WHAT YOU ARE ASKED TO DO: In total, how many lines of the data contain the word "experiments"? Only that number is wanted.

RECORD EXTRACTS:
══════════

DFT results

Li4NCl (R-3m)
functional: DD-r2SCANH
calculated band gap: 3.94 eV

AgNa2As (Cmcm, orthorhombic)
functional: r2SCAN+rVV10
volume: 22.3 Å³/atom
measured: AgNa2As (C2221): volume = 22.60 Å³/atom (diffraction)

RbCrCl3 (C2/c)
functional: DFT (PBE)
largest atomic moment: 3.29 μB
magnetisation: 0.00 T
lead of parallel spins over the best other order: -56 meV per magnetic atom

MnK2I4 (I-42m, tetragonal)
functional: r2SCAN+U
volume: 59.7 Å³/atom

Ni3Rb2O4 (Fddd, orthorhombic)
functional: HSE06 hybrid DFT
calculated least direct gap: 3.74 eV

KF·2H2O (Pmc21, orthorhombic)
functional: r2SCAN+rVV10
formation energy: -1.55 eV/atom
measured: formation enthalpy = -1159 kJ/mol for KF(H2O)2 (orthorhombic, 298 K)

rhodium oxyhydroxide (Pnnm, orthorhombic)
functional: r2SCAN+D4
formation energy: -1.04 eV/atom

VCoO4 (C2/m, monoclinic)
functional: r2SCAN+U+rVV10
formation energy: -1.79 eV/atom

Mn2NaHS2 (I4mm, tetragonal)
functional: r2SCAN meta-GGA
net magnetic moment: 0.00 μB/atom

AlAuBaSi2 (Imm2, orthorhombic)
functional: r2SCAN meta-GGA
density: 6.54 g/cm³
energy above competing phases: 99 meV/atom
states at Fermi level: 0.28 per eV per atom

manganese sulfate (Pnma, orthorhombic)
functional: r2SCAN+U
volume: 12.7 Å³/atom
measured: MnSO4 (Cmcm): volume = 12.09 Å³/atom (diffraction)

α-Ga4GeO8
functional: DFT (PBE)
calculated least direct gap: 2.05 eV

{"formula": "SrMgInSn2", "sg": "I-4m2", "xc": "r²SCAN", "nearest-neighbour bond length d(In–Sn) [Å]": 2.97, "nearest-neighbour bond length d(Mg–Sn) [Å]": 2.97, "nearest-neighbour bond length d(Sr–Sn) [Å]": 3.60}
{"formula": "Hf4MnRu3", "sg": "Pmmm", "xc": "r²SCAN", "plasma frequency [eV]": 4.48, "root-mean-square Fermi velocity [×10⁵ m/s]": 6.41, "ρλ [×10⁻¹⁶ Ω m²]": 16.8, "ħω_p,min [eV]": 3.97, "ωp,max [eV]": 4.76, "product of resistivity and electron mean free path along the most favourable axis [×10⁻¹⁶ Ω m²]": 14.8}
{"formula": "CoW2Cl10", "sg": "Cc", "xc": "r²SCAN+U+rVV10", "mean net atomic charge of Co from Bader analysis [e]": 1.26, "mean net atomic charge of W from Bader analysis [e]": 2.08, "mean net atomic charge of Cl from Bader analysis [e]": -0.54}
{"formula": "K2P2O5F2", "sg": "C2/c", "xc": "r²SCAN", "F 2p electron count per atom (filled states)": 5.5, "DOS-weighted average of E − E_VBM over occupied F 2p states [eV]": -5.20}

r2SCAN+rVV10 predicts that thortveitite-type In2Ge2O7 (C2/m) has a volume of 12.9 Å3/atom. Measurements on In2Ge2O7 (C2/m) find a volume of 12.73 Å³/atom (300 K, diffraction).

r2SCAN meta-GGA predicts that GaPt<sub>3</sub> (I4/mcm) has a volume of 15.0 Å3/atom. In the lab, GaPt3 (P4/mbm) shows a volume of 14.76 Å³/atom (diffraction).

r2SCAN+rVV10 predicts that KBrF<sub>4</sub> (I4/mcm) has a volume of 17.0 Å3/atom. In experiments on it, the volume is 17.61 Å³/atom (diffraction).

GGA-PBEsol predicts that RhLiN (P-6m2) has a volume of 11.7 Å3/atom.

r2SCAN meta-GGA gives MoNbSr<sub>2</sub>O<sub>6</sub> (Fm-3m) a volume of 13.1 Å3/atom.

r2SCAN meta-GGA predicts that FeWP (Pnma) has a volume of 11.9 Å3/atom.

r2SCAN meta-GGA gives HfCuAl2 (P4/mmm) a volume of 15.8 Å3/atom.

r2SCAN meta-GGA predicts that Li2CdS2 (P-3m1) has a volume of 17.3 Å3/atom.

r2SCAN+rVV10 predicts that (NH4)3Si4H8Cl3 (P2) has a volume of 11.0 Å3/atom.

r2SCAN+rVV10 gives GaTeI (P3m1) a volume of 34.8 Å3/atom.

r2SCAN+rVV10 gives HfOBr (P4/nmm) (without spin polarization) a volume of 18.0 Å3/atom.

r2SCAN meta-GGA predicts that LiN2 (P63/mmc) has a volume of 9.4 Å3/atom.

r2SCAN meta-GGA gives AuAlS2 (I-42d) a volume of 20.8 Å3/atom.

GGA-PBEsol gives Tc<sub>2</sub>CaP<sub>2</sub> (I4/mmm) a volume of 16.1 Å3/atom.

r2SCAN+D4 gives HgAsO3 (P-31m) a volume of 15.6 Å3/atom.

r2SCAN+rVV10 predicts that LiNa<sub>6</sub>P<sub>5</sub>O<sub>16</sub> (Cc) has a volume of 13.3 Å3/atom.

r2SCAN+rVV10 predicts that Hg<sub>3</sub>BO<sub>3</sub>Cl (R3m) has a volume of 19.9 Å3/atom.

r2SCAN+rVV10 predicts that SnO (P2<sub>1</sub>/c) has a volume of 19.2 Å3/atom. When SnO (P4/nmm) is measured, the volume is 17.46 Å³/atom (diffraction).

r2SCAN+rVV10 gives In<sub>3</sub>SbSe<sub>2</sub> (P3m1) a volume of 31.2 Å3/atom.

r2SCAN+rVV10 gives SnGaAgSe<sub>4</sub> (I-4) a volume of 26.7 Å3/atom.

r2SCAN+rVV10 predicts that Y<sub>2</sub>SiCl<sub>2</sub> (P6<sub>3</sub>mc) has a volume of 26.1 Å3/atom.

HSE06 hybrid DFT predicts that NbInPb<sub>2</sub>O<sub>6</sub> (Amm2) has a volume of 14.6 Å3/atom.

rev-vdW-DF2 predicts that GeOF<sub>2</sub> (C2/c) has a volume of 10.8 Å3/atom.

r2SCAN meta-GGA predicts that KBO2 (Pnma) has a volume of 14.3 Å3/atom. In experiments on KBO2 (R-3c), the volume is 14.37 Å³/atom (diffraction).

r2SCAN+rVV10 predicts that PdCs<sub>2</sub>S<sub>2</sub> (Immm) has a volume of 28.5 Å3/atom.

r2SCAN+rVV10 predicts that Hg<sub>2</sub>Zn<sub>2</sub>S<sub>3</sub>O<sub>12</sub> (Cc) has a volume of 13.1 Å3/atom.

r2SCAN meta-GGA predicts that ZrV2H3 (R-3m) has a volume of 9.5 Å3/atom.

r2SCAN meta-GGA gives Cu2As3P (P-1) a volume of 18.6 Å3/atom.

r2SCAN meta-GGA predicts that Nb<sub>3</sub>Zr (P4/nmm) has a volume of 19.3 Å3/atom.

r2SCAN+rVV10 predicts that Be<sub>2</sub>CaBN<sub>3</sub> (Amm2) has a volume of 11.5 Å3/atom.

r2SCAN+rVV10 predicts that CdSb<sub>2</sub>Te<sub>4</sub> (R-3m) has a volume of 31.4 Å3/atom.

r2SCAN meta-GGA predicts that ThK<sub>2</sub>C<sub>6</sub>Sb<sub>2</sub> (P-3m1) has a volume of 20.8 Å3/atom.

══════════

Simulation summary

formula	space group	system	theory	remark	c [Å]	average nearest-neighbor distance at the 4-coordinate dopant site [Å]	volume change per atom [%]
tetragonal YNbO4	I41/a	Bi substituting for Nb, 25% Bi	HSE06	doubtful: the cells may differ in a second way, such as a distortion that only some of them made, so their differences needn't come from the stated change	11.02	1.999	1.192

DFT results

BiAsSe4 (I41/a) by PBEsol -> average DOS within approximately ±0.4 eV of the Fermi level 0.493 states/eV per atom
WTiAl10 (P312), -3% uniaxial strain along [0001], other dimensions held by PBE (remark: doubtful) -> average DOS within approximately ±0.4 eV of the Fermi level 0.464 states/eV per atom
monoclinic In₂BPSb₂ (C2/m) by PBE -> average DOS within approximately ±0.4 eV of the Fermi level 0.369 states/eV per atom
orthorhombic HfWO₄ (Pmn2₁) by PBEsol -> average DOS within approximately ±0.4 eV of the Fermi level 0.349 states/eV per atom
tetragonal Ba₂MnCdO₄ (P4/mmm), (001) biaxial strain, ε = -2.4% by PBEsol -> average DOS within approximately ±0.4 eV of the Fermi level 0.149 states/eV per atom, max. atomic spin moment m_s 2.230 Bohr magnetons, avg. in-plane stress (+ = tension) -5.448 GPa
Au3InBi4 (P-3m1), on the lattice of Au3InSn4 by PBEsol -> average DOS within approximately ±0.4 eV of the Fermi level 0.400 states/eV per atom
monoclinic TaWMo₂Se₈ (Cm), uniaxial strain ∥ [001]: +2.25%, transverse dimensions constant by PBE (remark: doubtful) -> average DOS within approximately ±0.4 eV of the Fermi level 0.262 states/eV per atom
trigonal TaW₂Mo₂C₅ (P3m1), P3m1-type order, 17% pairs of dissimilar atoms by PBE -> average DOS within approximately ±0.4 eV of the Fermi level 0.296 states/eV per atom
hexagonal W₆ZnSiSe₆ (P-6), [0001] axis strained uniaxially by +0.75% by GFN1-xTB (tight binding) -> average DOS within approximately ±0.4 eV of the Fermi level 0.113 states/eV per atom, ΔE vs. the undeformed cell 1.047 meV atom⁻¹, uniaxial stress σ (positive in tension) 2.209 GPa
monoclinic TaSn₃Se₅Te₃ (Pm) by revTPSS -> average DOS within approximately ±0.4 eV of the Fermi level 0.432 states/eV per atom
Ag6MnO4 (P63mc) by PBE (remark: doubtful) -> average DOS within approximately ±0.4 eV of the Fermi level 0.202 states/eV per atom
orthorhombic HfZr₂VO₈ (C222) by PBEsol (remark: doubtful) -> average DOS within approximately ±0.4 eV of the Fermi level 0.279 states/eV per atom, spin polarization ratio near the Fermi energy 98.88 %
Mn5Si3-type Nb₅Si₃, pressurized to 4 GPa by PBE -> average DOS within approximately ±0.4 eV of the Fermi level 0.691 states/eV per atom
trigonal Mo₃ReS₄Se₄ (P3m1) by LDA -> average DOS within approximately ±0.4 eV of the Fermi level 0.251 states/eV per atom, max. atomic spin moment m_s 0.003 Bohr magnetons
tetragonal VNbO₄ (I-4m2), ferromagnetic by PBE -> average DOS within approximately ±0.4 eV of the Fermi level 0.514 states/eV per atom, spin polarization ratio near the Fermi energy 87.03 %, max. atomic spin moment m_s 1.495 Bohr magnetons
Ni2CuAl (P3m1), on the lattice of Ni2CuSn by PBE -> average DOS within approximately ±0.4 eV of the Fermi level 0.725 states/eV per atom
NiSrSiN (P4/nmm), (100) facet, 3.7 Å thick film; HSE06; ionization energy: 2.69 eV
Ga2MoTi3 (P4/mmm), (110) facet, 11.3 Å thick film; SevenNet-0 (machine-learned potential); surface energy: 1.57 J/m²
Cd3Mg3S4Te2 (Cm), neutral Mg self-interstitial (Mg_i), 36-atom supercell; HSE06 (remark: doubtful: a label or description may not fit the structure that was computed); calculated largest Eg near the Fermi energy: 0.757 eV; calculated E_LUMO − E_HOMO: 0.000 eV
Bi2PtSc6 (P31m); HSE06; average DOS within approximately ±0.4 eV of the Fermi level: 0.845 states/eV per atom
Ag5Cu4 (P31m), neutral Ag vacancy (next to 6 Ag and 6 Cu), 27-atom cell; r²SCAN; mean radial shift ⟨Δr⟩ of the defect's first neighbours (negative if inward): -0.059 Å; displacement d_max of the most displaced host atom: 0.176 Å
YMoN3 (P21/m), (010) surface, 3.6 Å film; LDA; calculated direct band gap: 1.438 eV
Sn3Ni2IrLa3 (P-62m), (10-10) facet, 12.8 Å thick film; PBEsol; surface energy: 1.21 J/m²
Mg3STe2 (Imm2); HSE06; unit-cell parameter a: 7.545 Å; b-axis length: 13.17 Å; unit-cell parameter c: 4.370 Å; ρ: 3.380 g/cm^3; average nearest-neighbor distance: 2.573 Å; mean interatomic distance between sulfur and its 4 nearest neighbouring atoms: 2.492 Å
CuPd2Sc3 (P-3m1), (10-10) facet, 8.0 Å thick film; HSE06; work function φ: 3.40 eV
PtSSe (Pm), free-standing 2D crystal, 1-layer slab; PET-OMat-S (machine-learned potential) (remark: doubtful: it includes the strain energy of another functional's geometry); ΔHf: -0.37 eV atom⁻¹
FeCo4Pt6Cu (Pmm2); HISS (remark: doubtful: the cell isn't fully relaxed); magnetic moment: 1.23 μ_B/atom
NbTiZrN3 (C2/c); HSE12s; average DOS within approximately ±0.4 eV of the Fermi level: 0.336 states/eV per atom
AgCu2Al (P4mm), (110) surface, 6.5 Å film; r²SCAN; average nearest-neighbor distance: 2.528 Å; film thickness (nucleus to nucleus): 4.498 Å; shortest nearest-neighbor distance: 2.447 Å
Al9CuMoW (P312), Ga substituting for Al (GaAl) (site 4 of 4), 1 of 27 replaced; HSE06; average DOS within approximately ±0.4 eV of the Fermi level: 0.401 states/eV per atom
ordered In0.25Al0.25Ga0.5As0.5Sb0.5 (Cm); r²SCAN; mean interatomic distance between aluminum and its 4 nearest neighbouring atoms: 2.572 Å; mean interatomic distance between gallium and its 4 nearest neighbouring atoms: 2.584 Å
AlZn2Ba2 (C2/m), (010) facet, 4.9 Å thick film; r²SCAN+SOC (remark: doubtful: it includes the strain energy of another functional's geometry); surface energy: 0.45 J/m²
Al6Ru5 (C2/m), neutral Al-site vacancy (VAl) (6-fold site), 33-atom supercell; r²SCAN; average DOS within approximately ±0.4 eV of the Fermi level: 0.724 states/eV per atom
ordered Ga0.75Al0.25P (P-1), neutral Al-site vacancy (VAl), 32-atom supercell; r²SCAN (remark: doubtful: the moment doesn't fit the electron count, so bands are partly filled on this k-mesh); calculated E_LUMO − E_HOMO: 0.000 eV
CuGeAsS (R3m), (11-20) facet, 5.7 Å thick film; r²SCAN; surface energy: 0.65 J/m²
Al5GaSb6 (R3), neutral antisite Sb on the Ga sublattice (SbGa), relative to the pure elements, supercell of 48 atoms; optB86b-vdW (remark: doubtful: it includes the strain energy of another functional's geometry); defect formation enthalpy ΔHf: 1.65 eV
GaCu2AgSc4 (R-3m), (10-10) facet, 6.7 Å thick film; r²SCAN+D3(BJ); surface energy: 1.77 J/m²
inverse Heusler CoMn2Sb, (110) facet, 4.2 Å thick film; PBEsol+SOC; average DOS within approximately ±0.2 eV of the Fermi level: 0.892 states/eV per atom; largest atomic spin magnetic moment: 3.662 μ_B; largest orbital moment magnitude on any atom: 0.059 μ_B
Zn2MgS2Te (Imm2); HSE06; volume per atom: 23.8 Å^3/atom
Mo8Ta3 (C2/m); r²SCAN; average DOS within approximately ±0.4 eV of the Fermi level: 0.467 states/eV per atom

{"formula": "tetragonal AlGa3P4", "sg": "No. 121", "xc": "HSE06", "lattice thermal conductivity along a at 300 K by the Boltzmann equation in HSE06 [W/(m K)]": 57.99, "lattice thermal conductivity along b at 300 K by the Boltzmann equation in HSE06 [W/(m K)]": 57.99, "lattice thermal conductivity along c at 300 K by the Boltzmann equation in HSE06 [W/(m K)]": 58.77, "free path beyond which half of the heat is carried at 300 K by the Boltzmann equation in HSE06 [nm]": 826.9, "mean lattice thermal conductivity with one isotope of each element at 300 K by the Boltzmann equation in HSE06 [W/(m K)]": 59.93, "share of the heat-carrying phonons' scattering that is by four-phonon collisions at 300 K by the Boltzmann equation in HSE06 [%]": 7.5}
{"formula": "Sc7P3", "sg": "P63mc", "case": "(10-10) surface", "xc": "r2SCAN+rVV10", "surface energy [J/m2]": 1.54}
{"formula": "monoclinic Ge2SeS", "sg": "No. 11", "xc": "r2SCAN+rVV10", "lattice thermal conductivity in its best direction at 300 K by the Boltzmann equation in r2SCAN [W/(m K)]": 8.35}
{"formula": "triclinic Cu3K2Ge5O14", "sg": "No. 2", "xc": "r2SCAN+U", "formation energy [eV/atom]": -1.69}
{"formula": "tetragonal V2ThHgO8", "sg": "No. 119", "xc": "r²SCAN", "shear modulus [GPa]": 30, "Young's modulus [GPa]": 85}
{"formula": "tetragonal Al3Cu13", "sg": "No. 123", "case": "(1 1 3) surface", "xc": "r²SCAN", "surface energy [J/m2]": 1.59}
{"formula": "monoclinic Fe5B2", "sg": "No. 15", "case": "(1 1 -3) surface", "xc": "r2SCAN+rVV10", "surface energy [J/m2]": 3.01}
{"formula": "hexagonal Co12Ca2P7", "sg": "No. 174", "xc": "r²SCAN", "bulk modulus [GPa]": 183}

══════════

SOLUTION TO THIS EXERCISE: 2